Tangerines aka MANDARINS (Georgian: მანდარინები Mandarinebi, Estonian: Mandariinid) is a 2013 Estonian-Georgian film, directed, produced and written by Zaza Urushadze (Georgian film director and screenwriter).

Review by Lady Gaga Enguri

I think Zaza Urushadze should stick to his characteristic themes of idealizations of highly cultured Georgian families over the centuries, and to the effects of the Georgian Civil War on the lives of Georgian speaking families, and on romances between the sexes. Venturing into politics and Cold War themes is not his specialty. Yes, this film had some poetic cinematography which at times reached for the sublime, as in the works of the legendary Georgian poet Galaktion Tabidze, and we are one and all grateful for it.
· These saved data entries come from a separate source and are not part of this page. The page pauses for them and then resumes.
| Compound | Symmetry | Case | Method | Result | experiment |
|---|---|---|---|---|---|
| rock-salt NaBr | Fm-3m | - | B3LYP | formation energy per atom -1.8 eV per atom | formation enthalpy -361 kJ/mol, or -1.87 eV/atom (cubic, 298 K) |
| Na6Si3OS8 | P21/c | structure relaxed at the r²SCAN level | HSE06 with spin-orbit coupling | calculated electronic band gap 4.6 eV | Na6Si3OS8 (monoclinic): band gap 3.57 eV |
| CdSiP2 | I-42d | - | DFT (PBEsol) | v_L 5.83 km/s; transverse sound velocity 3.17 km/s; Debye temperature 379 K | Debye temperature 282 K (chalcopyrite) |
| Cd2SiO4 | Fddd | - | DFT (PBEsol) | cell volume per atom 12 A^3/atom | - |
| chalcopyrite CuGaSe2 | - | - | AM05 | unit cell dimension a 5.585 Å; lattice constant c 11.099 Å | a = 5.612 Å |
| Rb4Ge(P2S6)2 | C2/c | - | r2SCAN+rVV10 | cohesive energy 3.60 eV per atom | - |
| KGaSnSe4 | I222 | - | HSE06 hybrid DFT | cell volume per atom 33 A^3/atom | - |
| tetragonal CsPb2Br5 | - | - | PBE0, Reuss's bound, as under hydrostatic pressure | bulk modulus B 10 GPa | bulk modulus 11.5 GPa (tetragonal layered, high-pressure diffraction) |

cubic ScVF6 (space group Fm-3m) / RPA@r2SCAN (remark: doubtful: the cell and its end members may not have kept one structure) / energy of mixing from VF3 and ScF3 in the Pm-3m structure: -41.53 meV/atom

{"compound": "orthorhombic As2GaK2Na", "space_group": "Ibam, #72", "method": "r²SCANh", "high-frequency dielectric constant": 6.18, "wavenumber of the lowest optical phonon at the Γ point [1/cm]": 77, "highest phonon frequency at Γ with the non-analytical term correction [1/cm]": 236}
{"compound": "orthorhombic La3Ni4", "space_group": "Cmcm, #63", "method": "r²SCAN+rVV10, for its lowest face", "E_surf [J m-2]": 0.98, "work function [eV]": 2.75}
{"compound": "orthorhombic NiPd2Te2", "space_group": "Ibam, #72", "method": "PBEsol", "shear elastic modulus [GPa]": 32, "Young's modulus of elasticity [GPa]": 87}
{"compound": "calcite-type BInO3", "method": "r2SCAN", "shear elastic modulus [GPa]": 77, "Young's modulus of elasticity [GPa]": 202}
{"compound": "Bi4Te5S", "space_group": "Cm", "method": "r²SCAN+rVV10", "ΔH_f [eV/atom]": -0.27}
{"compound": "Ca3Al3N5", "space_group": "P-1", "method": "r2SCAN", "high-frequency dielectric constant ε_∞ (r2SCAN)": 4.80}
{"compound": "orthorhombic O4PtV", "space_group": "Cmmm, #65", "system": "temperature: 300", "method": "Boltzmann equation in r²SCAN+U", "remark": "without scattering by spins", "directionally averaged κ_L at 300 K (BTE, r2SCAN+U) [W/(m K)]": 47.42, "κ_lat along the lowest-conductivity axis (T = 300 K, BTE, r²SCAN+U) [W/(m K)]": 32.26, "κ_lat anisotropy ratio (max/min) at 300 K from BTE calculations using r2SCAN with a Hubbard U correction": 2.33}
{"compound": "ilmenite-type CuO3V", "space_group": "R-3, #148", "method": "r²SCAN+U+rVV10", "net spin moment [μB per atom]": 0.00}
{"compound": "cubic MgNi4Pt", "space_group": "F-43m, #216", "method": "r2SCAN", "K_0 [GPa]": 180}
{"compound": "monoclinic Ag2GeMgS4", "space_group": "Pc, #7", "system": "temperature: 300", "method": "r2SCAN", "lattice thermal conductivity along [001] at 300 K obtained by solving the BTE with r2SCAN force constants [W/(m K)]": 0.58}
{"compound": "cubic Nb3Sb2Te5", "space_group": "I-43m, #217", "system": "temperature: 300", "method": "Boltzmann equation in the hybrid HSE06", "mean phonon thermal conductivity at 300 K from Boltzmann transport with the HSE06 hybrid functional [W/(m K)]": 11.71, "lattice contribution to the thermal conductivity at 300 K, minimized over direction (Boltzmann equation, HSE06 hybrid functional) [W/(m K)]": 11.71, "lattice thermal conductivity anisotropy ratio κ_max/κ_min at 300 K (BTE, HSE06)": 1.00, "average fractional linewidth Γ/ω at T = 300 K from the HSE06 phonon BTE [%]": 0.40, "wave-like tunneling fraction of κ_L at 300 K from the Boltzmann transport equation with HSE06 [%]": 2.00}
{"compound": "Ca3RhGa3", "space_group": "Imm2", "method": "r2SCAN", "V/N [Å³/atom]": 24.1}
{"compound": "antifluorite Be2C", "method": "HSE06", "calculated energy band gap [eV]": 1.91}
{"compound": "orthorhombic Ag5Ga5Sr2", "space_group": "Pmmm, #47", "method": "r2SCAN", "shear elastic modulus [GPa]": 35, "Young's modulus of elasticity [GPa]": 89}
{"compound": "rhombohedral N2Nb3", "space_group": "R-3c, #167", "system": "temperature: 300", "method": "Boltzmann equation in PET-MAD, on a structure that the potential relaxed and DFT didn't", "remark": "without scattering by electrons; metallic, and in good metals electrons carry most of the heat; the lattice part leaves out scattering by electrons, so may be too high", "κ_L along b at 300 K (BTE, MLIP) [W/(m K)]": 40.51, "lattice thermal conductivity along the c axis at 300 K (BTE, MLIP) [W/(m K)]": 45.18}
{"compound": "orthorhombic CoOs", "space_group": "Pmma, #51", "method": "r2SCAN", "maximum magnetic moment on an individual atom [Bohr magnetons]": 1.40, "μ_0M_s [T]": 0.00, "absolute value of the spin polarization at E_F [%]": 0.00, "min(E_non-FM) − E_FM [meV per magnetic atom]": -7}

It is important to point out that this film would have been much more effective and powerful --as an allegory representing the inevitable outcomes of sly but spiteful human hatreds and prejudices-- by pitting modern Georgian farmers today against current European and American and South African agribusiness advisors and investors, planting themselves into the current Georgian nation now in this era. Such an allegory would impress the same points --more effectively-- that this film wants to score.  A fable depicting today's beautiful Georgian citrus groves or lustrous grape vineyards in vivid colorful cinematography, featuring the Georgian Ministry of Agriculture and also aggressive Georgian labor & small farmers rights leaders and advocates, and all the various and responsible Georgian national law enforcement personnel, all vying for their interests, with an Estonian NGO trying to calm down the many sides as they negotiate a fair price per kilo, for grape and/or tangerine farmers, etc.

Not once in this movie was an Abkhazian person who speaks their native Apsny language either mentioned nor shown. The Chechnyan mercenary soldier character in the movie was not a good archetype for the jack-in-the-box final message of this movie. It should have been an Abkhazian and not a Chechnyan, who lay wounded in bed in the same obscurely located Estonian house, along with the superstar golden boy Georgian character, who was coddled throughout the movie as a favorite protagonist, scene after scene. I do not recall one time in this movie when it depicted in images or words that the Georgian Civil War was then also roaring just after the collapse of communism, involving Georgians killing Georgians, with no relation to Abkhazia in its early to middle phases of hostile conflict. Wasn't this supposed to be an 'impartial' antiwar film set in the time of the stoic and rugged transition to capitalism, from communism?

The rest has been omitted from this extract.